NOTE: At the time of writing, this is still a fairly “hacky” implementation - if I were to need to do more with this, or if I wanted to upstream it, I would definitely need to refactor some things. Both in making the gateware cleaner and better structured, and making the applet more flexible and general.
There are a number of commands supported by the MC9S08GB32ACFBE that I am
targeting, but I really only care about one - READ_BYTE
- who’s name is
pretty self explanatory. It consists of sending E0
, followed by the 16-bit
address to read from, then waiting 16 clock cycles, then reading back the
8-bit value stored at that address.
Even though I only wanted to support the two commands (SYNC
and READ_BYTE
),
I still wanted to make the gateware as flexible as possible - both for future
expansion, and to make testing quicker (if I make changes to the gateware,
glasgow
needs to re-flash the FPGA, but if I only make changes to the applet
(in a way that doesn’t impact the generated gateware) it can run essentially
immediately). To do this, I made the transaction between the host and the
gateware look like this:
- Host sends flags byte
- Bit 0: Delay 16 cycles after write
- Bits 1-7: Reserved
- Host sends number of bytes it intends to write
- Host sends the data to write
- Host sends the number of bytes to read
- FPGA sends the read bytes
Based on the datasheet, all commands (besides the special SYNC
“command”)
will always consist of writing bytes, a possible delay, and a possible read
of bytes, always in that order. So this should cover any command.
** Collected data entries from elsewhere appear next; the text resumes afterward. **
Relaxed surfaces of HO12ScHf5 (P21/c)

Miller indices refer to the conventional cell with roughly a = 30.4 Å, b = 5.2 Å, c = 5.3 Å, beta = 89.9°. A slab's termination, or an adsorbate's site, needn't be the most stable one. Unless it was free, the lattice is the bulk crystal's, which may come from another functional.

A (11-1) slab (12 H, 60 Hf, 144 O and 12 Sc atoms), relaxed in r2SCAN:
228
Lattice="7.4056 0 0 -3.5542 30.6322 0 0 0 26.1577" pbc="T T F"
O 4.487 16.44 7.296
O 2.565 11.149 7.53
O -2.841 26.389 7.619
O 5.985 0.972 7.924
O 2.467 2.871 7.939
O 6.273 3.456 7.883
O 0.728 18.164 7.888
H 6.019 0.009 7.97
Hf 2.731 17.262 8.048
Sc 0.508 2.134 8.113
O 4.413 18.727 8.069
Sc 4.422 2.376 8.187
Hf -1.47 17.44 8.18
O 0.057 8.259 8.43
O 3.823 8.657 8.387
Hf 5.746 9.429 8.491
Hf 1.814 9.612 8.506
O 0.021 10.735 8.491
O 2.031 23.524 8.517
O -1.595 23.967 8.485
O 1.986 26.022 8.509
Hf 0.32 24.702 8.578
Hf 3.787 24.859 8.601
O 3.113 5.96 8.669
H -1.795 30.421 8.661
O 5.008 11.242 8.766
O 2.109 15.66 8.84
O -2.364 21.38 8.809
O 1.032 0.323 9.017
Hf 3.213 12.32 8.998
O -0.43 26.483 8.965
Hf -2.215 27.563 9.095
O 3.241 28.535 9.138
O -0.399 28.933 9.112
O 1.236 13.174 9.164
O 5.032 13.658 9.157
Hf -0.712 12.415 9.423
Hf 1.267 27.696 9.477
Hf 6.366 4.503 9.615
Hf 0.891 19.61 9.573
H 2.749 1.354 9.674
O 4.424 3.641 9.716
Hf 2.398 4.45 9.672
O 3.679 1.124 9.847
O 0.628 3.12 9.79
O 0.668 5.631 9.823
O 5.638 6.374 9.782
O 2.596 18.312 9.773
O -1.035 18.883 9.761
Hf 4.344 19.851 9.782
O 0.204 21.529 9.803
H 6.111 1.241 9.866
O -1.679 16.425 9.856
O 2.565 20.831 9.87
Hf 3.779 7.243 10.007
O 2.476 10.741 10.057
Hf -1.586 22.562 10.148
O 4.372 26.018 10.152
O 1.9 8.289 10.294
O 5.694 8.85 10.36
O 3.866 23.541 10.39
O 0.252 24.036 10.439
Hf -0.028 7.454 10.455
Hf 1.934 22.66 10.509
Hf 1.546 14.758 10.572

The FPGA also has support for the SYNC
command, and will perform that once
when it starts, unless a specific clock rate is defined. All commands after the
initial startup will use the derived or specified clock rate.
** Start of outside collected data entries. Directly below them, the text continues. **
Relaxed structures: In5GaN6

A uniaxial stress strained In5GaN6 along [001]. Positive strain is tensile. Indices refer to the conventional cell of the ordered crystal (Cm). On the hexagonal axes of the simpler crystal in which Ga and In aren't told apart, [001] is of the type <10-11>. The atoms and the rest of the lattice relaxed, so that the only stress is the imposed one.

In5GaN6 (Cm), relaxed in LDA (Quantum ESPRESSO):
{"group": "Cm", "cell": {"a": 12.643, "b": 3.433, "c": 8.174, "beta": 104.98}, "sites": [["Ga", "2a", 0.222, 0.5, 0.9413], ["In", "2a", 0.0589, 0, 0.6165], ["In", "2a", 0.1146, 0, 0.2148], ["In", "2a", 0.2777, 0.5, 0.5594], ["In", "2a", 0.3871, 0, 0.2736], ["In", "2a", 0.4422, 0, 0.8909], ["N", "2a", 0.016, 0.5, 0.1526], ["N", "2a", 0.0788, 0.5, 0.7775], ["N", "2a", 0.1813, 0, 0.4808], ["N", "2a", 0.2369, 0, 0.073], ["N", "2a", 0.34, 0.5, 0.827], ["N", "2a", 0.4046, 0.5, 0.4326]]}

In5GaN6 (Cm), -1.6% uniaxial strain along [001], relaxed in LDA (Quantum ESPRESSO):
{"group": "Cm", "cell": {"a": 12.707, "b": 3.449, "c": 8.043, "beta": 104.72}, "sites": [["Ga", "2a", 0.2221, 0.5, 0.9417], ["In", "2a", 0.0589, 0, 0.6164], ["In", "2a", 0.1135, 0, 0.2132], ["In", "2a", 0.2769, 0.5, 0.5583], ["In", "2a", 0.3867, 0, 0.2736], ["In", "2a", 0.4416, 0, 0.8894], ["N", "2a", 0.0164, 0.5, 0.1538], ["N", "2a", 0.0793, 0.5, 0.7778], ["N", "2a", 0.1821, 0, 0.4815], ["N", "2a", 0.2369, 0, 0.073], ["N", "2a", 0.3409, 0.5, 0.8285], ["N", "2a", 0.4049, 0.5, 0.433]]}

In5GaN6 (Cm), -0.8% uniaxial strain along [001], relaxed in LDA (Quantum ESPRESSO):
{"group": "Cm", "cell": {"a": 12.674, "b": 3.441, "c": 8.108, "beta": 104.84}, "sites": [["Ga", "2a", 0.2221, 0.5, 0.9415], ["In", "2a", 0.0589, 0, 0.6164], ["In", "2a", 0.114, 0, 0.214], ["In", "2a", 0.2773, 0.5, 0.5589], ["In", "2a", 0.3869, 0, 0.2736], ["In", "2a", 0.4419, 0, 0.8901], ["N", "2a", 0.0162, 0.5, 0.1532], ["N", "2a", 0.079, 0.5, 0.7776], ["N", "2a", 0.1817, 0, 0.4812], ["N", "2a", 0.2369, 0, 0.073], ["N", "2a", 0.3404, 0.5, 0.8277], ["N", "2a", 0.4048, 0.5, 0.4328]]}

In5GaN6 (Cm), +0.8% uniaxial strain along [001], relaxed in LDA (Quantum ESPRESSO):
{"group": "Cm", "cell": {"a": 12.613, "b": 3.425, "c": 8.239, "beta": 105.13}, "sites": [["Ga", "2a", 0.2219, 0.5, 0.9412], ["In", "2a", 0.0589, 0, 0.6165], ["In", "2a", 0.1152, 0, 0.2156], ["In", "2a", 0.2781, 0.5, 0.5599], ["In", "2a", 0.3874, 0, 0.2736], ["In", "2a", 0.4424, 0, 0.8915], ["N", "2a", 0.0158, 0.5, 0.152], ["N", "2a", 0.0785, 0.5, 0.7774], ["N", "2a", 0.1809, 0, 0.4805], ["N", "2a", 0.2368, 0, 0.0731], ["N", "2a", 0.3395, 0.5, 0.8263], ["N", "2a", 0.4045, 0.5, 0.4323]]}

In5GaN6 (Cm), +1.6% uniaxial strain along [001], relaxed in LDA (Quantum ESPRESSO):
{"group": "Cm", "cell": {"a": 12.583, "b": 3.418, "c": 8.305, "beta": 105.3}, "sites": [["Ga", "2a", 0.2219, 0.5, 0.9411], ["In", "2a", 0.059, 0, 0.6166], ["In", "2a", 0.1158, 0, 0.2163], ["In", "2a", 0.2785, 0.5, 0.5604], ["In", "2a", 0.3877, 0, 0.2735], ["In", "2a", 0.4427, 0, 0.8922], ["N", "2a", 0.0157, 0.5, 0.1516], ["N", "2a", 0.0782, 0.5, 0.7772], ["N", "2a", 0.1805, 0, 0.4803], ["N", "2a", 0.2368, 0, 0.073], ["N", "2a", 0.3391, 0.5, 0.8257], ["N", "2a", 0.4043, 0.5, 0.4321]]}

In5GaN6 (Cm), +1.6% uniaxial strain along [001], other dimensions held, relaxed in LDA (Quantum ESPRESSO):
{"group": "Cm", "cell": {"a": 12.656, "b": 3.433, "c": 8.305, "beta": 105.21}, "sites": [["Ga", "2a", 0.2219, 0.5, 0.9409], ["In", "2a", 0.059, 0, 0.6165], ["In", "2a", 0.1154, 0, 0.216], ["In", "2a", 0.2783, 0.5, 0.5601], ["In", "2a", 0.3876, 0, 0.2735], ["In", "2a", 0.4426, 0, 0.892], ["N", "2a", 0.0157, 0.5, 0.1518], ["N", "2a", 0.0784, 0.5, 0.7773], ["N", "2a", 0.1807, 0, 0.4805], ["N", "2a", 0.2368, 0, 0.0733], ["N", "2a", 0.3393, 0.5, 0.8259], ["N", "2a", 0.4044, 0.5, 0.4323]]}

It also has really basic support of the reset pin - if it is specified, it will
reset the target at the beginning, and will hold BKGD
low for a period after
the reset to attempt to force the target into background mode. Ideally it would
support not resetting the target even when the pin is specified - it could be
useful to be able to reset the target after a given command, and be able to
control whether it resets into regular or background mode. Perhaps if I ever
have a need to actually program/debug one of these chips, I’ll add support for
that.
I’m not going to go into too much detail here, since there aren’t really many standalone code snippets that will be useful, and you can take a look at the above linked commit to see the whole thing (which isn’t really too much). But just some simple notes:
- The
BDMBus
class in the gateware abstracts some of the details of how the FPGA deals with the BKGD and reset pins, making the bulk of the code simpler - The bulk of the implementation is in the
BDM
class - The
__init__
methods of each class just set up some data in the object to be used later, with just a little math and other logic to make things easier later on. - The
elaborate
methods generate the actual gateware (perhaps an over-simplification)- Adding operations to
m.d.comb
will make them always happen immediately - Adding operations to
m.d.sync
will make them take effect on the next clock - When something is within a
with m.{State,If,Elif,Else,etc...}:
block, that will create conditional logic (I’m sure there is a better term) within the gateware
- Adding operations to
- Some documentation can be found here
On the applet side, currently it is just hard-coded to read a string of bytes from the target. For reasons you will see in the next section, I didn’t bother making it too general or usable.
Results
After all the above… it didn’t work. The BDM implementation was almost
certainly working, it replied as expected to commands and I was able to derive
the clock from the SYNC
command, it just didn’t return useful data in the
READ_BYTE
command. The target was definitely responding with data, it wasn’t
always zeroes or ones, but it always responded with either 0xFF
, or 0x00
,
nothing else. I suspect this is just the behavior when the chip is locked, I
just would have expected all zeroes or all ones instead. I could be overlooking
something though.
But, it was still a useful project to learn how the Glasgow works even if it didn’t get the results I wanted. And if I ever need to do more with a BDM-supporting chip in the future, I have a starting point now.